The proposed expenditure of PKR 9.5 trillion, higher by nine per cent (PKR 8.4 trillion) from the previous year, is divided into debt servicing (41 per cent), defence expenditure (16 per cent), public sector development programs (7.6 per cent), subsidies (7.3 per cent), transfers to provinces and other (13 per cent) and contingency, grants, running of civil government and pensions (2.1 per cent, 5.7 per cent and 5.5 per cent respectively). Majorly the portion of debt servicing which is slated at PKR 3.592 trillion (USD 18 billion) is going to domestic debt servicing (86 per cent of net debt servicing for the next financial year) and the rest of PKR 0.511 billion will be for foreign debt servicing.

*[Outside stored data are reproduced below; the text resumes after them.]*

Relaxed structures: WMo3Se4Te4

In WMo3Se4Te4, one Te atom in 12 (site 2 of 4) was replaced by S, Sb or Bi. All runs used one cell of 36 atoms, in which the atoms and the lattice relaxed.

S substituting for Te (site 2 of 4) in WMo3Se4Te4 (P3m1), 1 in 12, relaxed in rVV10:
{"group": "P31m", "cell": {"a": 5.985, "c": 27.359}, "sites": [["Mo", "1a", 0, 0, 0.3799], ["Mo", "1a", 0, 0, 0.8671], ["Mo", "2b", "1/3", "2/3", 0.3794], ["Mo", "2b", "1/3", "2/3", 0.8669], ["Mo", "3c", 0, 0.3213, 0.1181], ["S", "1a", 0, 0, 0.173], ["Se", "1a", 0, 0, 0.0549], ["Se", "1a", 0, 0, 0.5703], ["Se", "1a", 0, 0, 0.6917], ["Se", "2b", "1/3", "2/3", 0.0593], ["Se", "2b", "1/3", "2/3", 0.5703], ["Se", "2b", "1/3", "2/3", 0.6917], ["Se", "3c", 0, 0.3332, 0.8071], ["Te", "2b", "1/3", "2/3", 0.1868], ["Te", "3c", 0, 0.3317, 0.3109], ["Te", "3c", 0, 0.3338, 0.9361], ["Te", "3c", 0, 0.3339, 0.4483], ["W", "3c", 0, 0.3333, 0.631]]}

Sb substituting for Te (site 2 of 4) in WMo3Se4Te4 (P3m1), 1 in 12, spin-polarized, relaxed in rVV10:
{"group": "P31m", "cell": {"a": 6.015, "c": 27.289}, "sites": [["Mo", "1a", 0, 0, 0.3803], ["Mo", "1a", 0, 0, 0.8669], ["Mo", "2b", "1/3", "2/3", 0.3806], ["Mo", "2b", "1/3", "2/3", 0.8669], ["Mo", "3c", 0, 0.3298, 0.1134], ["Sb", "1a", 0, 0, 0.1864], ["Se", "1a", 0, 0, 0.0544], ["Se", "1a", 0, 0, 0.5715], ["Se", "1a", 0, 0, 0.6928], ["Se", "2b", "1/3", "2/3", 0.0548], ["Se", "2b", "1/3", "2/3", 0.5715], ["Se", "2b", "1/3", "2/3", 0.6928], ["Se", "3c", 0, 0.3333, 0.8073], ["Te", "2b", "1/3", "2/3", 0.1828], ["Te", "3c", 0, 0.333, 0.4491], ["Te", "3c", 0, 0.3334, 0.9361], ["Te", "3c", 0, 0.3336, 0.3117], ["W", "3c", 0, 0.3333, 0.6322]]}

Bi substituting for Te (site 2 of 4) in WMo3Se4Te4 (P3m1), 1 in 12, spin-polarized, relaxed in rVV10:
{"group": "P31m", "cell": {"a": 6.015, "c": 27.384}, "sites": [["Bi", "1a", 0, 0, 0.1903], ["Mo", "1a", 0, 0, 0.3814], ["Mo", "1a", 0, 0, 0.8661], ["Mo", "2b", "1/3", "2/3", 0.3817], ["Mo", "2b", "1/3", "2/3", 0.8661], ["Mo", "3c", 0, 0.3311, 0.1121], ["Se", "1a", 0, 0, 0.0537], ["Se", "1a", 0, 0, 0.5719], ["Se", "1a", 0, 0, 0.6927], ["Se", "2b", "1/3", "2/3", 0.0535], ["Se", "2b", "1/3", "2/3", 0.5719], ["Se", "2b", "1/3", "2/3", 0.6927], ["Se", "3c", 0, 0.3333, 0.8068], ["Te", "2b", "1/3", "2/3", 0.1815], ["Te", "3c", 0, 0.333, 0.45], ["Te", "3c", 0, 0.3333, 0.9351], ["Te", "3c", 0, 0.3341, 0.3132], ["W", "3c", 0, "1/3", 0.6324]]}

The resources for the budget comprise net revenue receipts at PKR 4.9 trillion (USD 24 billion), PKR 1.99 trillion (USD 9 billion) through non-bank borrowings, PKR 1.17 trillion (USD 5.71 billion) through bank borrowings, PKR 0.533 trillion (USD 2.66 billion) through external receipts, PKR 0.8 trillion (USD 4 billion) through surplus from provinces and PKR 1.172 trillion (USD 5.86 billion) through direct borrowing s like T-bills, Sukuk etc.
The budget did not mention specific sources of non-bank borrowing due to ongoing discussion with IMF in Doha and awaiting confirmation of another request on rollover of USD 2 billion State Administration of Foreign Exchange (SAFE) loans maturing over the next two months. The budget is proposed when the government is sitting on fences of economic and political uncertainty.
Budget 2022: Five Major Issues
First, lamenting the previous government yet continued to follow up with IMF targets. The statement by the ministry of finance called the budget a growth budget, however, targeting the current account deficit (CAD) to 2.2 per cent (USD 8.43 billion), while CAD for the current year stands at 11.16 per cent of the GDP (USD 43.33 billion). Reducing CAD by almost 10 per cent mandates a huge reduction in imports, which is likely to reduce the scope of revenue, which has been set at USD 36 billion for the FY23 as per the IMF requirement, for FY22 the collection so far has been USD 26.75 billion. Imports have been targeted at USD 70 billion in FY23, lower by USD 6 billion from the current year, and exports up by USD 3.7 billion to USD 35 in FY23.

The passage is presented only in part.